• What you are asked to do: Copy the lines below exactly. Start at the first and finish with the line containing "orthorhombic VCs2O3; Cmcm;".

====== Listed entries ======

DFT results

Formula; Symmetry; Functional; Remark; Result; observed
monoclinic CuPS; Cc; r²SCAN, on the structure from HSEsol, of the electrons alone, at long wavelengths; -; "refractive index in r2SCAN 3.288; birefringence in r2SCAN 0.068"; -
CoO(OH); Pmn21; r2SCAN; -; bulk modulus 229 GPa; -
K2NiF4-type NiRb2F4; -; r²SCAN linear response, mean field; -; mean-field Néel temperature by linear response 258 K; -
orthorhombic VCs2O3; Cmcm; r²SCAN+U; -; formation energy -2.2 eV/atom; -
hexagonal Ti2LiB6; P6/mmm; PBE; -; "density 3.62 g/cm³; energy above competing phases 89 meV/atom; cohesive energy 6.21 eV/atom; states at Fermi level 0.17 per eV per atom"; -
MnBr2; P-1; r²SCAN+rVV10; -; volume 26 Å³/atom; -
cubic InPtZrLi; F-43m; optB86b-vdW; -; formation energy -0.8 eV/atom; -
trigonal AlBe2LiO4; P-3m1; r2SCAN; -; "density 3.22 g/cm³; energy above competing phases 37 meV/atom; cohesive energy 5.95 eV/atom"; -
tetragonal TiIn2Br6; P4/mnc; r2SCAN; -; calculated band gap 1.2 eV; -
monoclinic Ag2TlKS2; Pm; HSE06; -; calculated least direct gap 2.03 eV; -
D022-Ni3Ti; -; r2SCAN; -; "largest atomic moment 0.10 μB; magnetisation 0.03 T; size of the spin polarisation at Fermi level 18 %; lead of parallel spins over the best other order 0.0 meV per magnetic atom"; -
monoclinic LaPCl; C2/m; r²SCAN+rVV10; -; formation energy -2.0 eV/atom; -
monoclinic As3POS5; P2_1/m; r²SCAN+D4; -; calculated band gap 2.6 eV; -
hexagonal PtLaSb; P6_3mc; PBE; -; "density 9.85 g/cm³; energy above competing phases -78 meV/atom; cohesive energy 5.33 eV/atom; states at Fermi level 0.20 per eV per atom"; -
Na2PbO3; C2/m; PBE; -; volume 14 Å³/atom; -
Li2MnSiO4; Pmn21; derived from a Pourbaix diagram (r²SCAN+U, with tabulated energies of ions and oxides); -; largest driving force per Mn atom to decompose in water at pH 0 from 1.23 to 1.8 V 4.75 eV; -
tetragonal Ta2Se; P4/nmm; r²SCAN+rVV10; -; "density 12.94 g/cm³; cohesive energy 7.00 eV/atom; states at Fermi level 0.621 per eV per atom"; -
ErVO4; I41/a; PBE; 4f levels left out; calculated least direct gap 2.63 eV; -
ScInS2; R-3m; r²SCAN+rVV10; -; volume 22 Å³/atom; -
inverse perovskite InSc3C; -; PBEsol; -; "density 4.76 g/cm³; states at Fermi level 0.09 per eV per atom"; -
trigonal Li2GeC3Br4; P-3m1; r²SCAN+rVV10; -; magnetic moment 0.0 μB/atom; -
Fe5Si3; P63/mcm; r2SCAN; -; "density 6.61 g/cm³; cohesive energy 4.91 eV/atom; states at Fermi level 0.56 per eV per atom"; density = 6.46 g/cm³ (Mn5Si3 type)
RbSc2F7; P4/mmm; the learned potential PET-MAD, at its own relaxed structure and not DFT's; -; "volume in a learned potential, at its own relaxed structure 17.69 Å³ per atom; formation energy in a learned potential, at its own relaxed structures -3.987 eV per atom; energy above rivals in a learned potential, at its own relaxed structures 97 meV per atom"; -
orthorhombic AlCa6Li; Amm2; r2SCAN; -; calculated band gap 0.0 eV; -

======

• Task answer:
DFT results

Formula; Symmetry; Functional; Remark; Result; observed
monoclinic CuPS; Cc; r²SCAN, on the structure from HSEsol, of the electrons alone, at long wavelengths; -; "refractive index in r2SCAN 3.288; birefringence in r2SCAN 0.068"; -
CoO(OH); Pmn21; r2SCAN; -; bulk modulus 229 GPa; -
K2NiF4-type NiRb2F4; -; r²SCAN linear response, mean field; -; mean-field Néel temperature by linear response 258 K; -
orthorhombic VCs2O3; Cmcm; r²SCAN+U; -; formation energy -2.2 eV/atom; -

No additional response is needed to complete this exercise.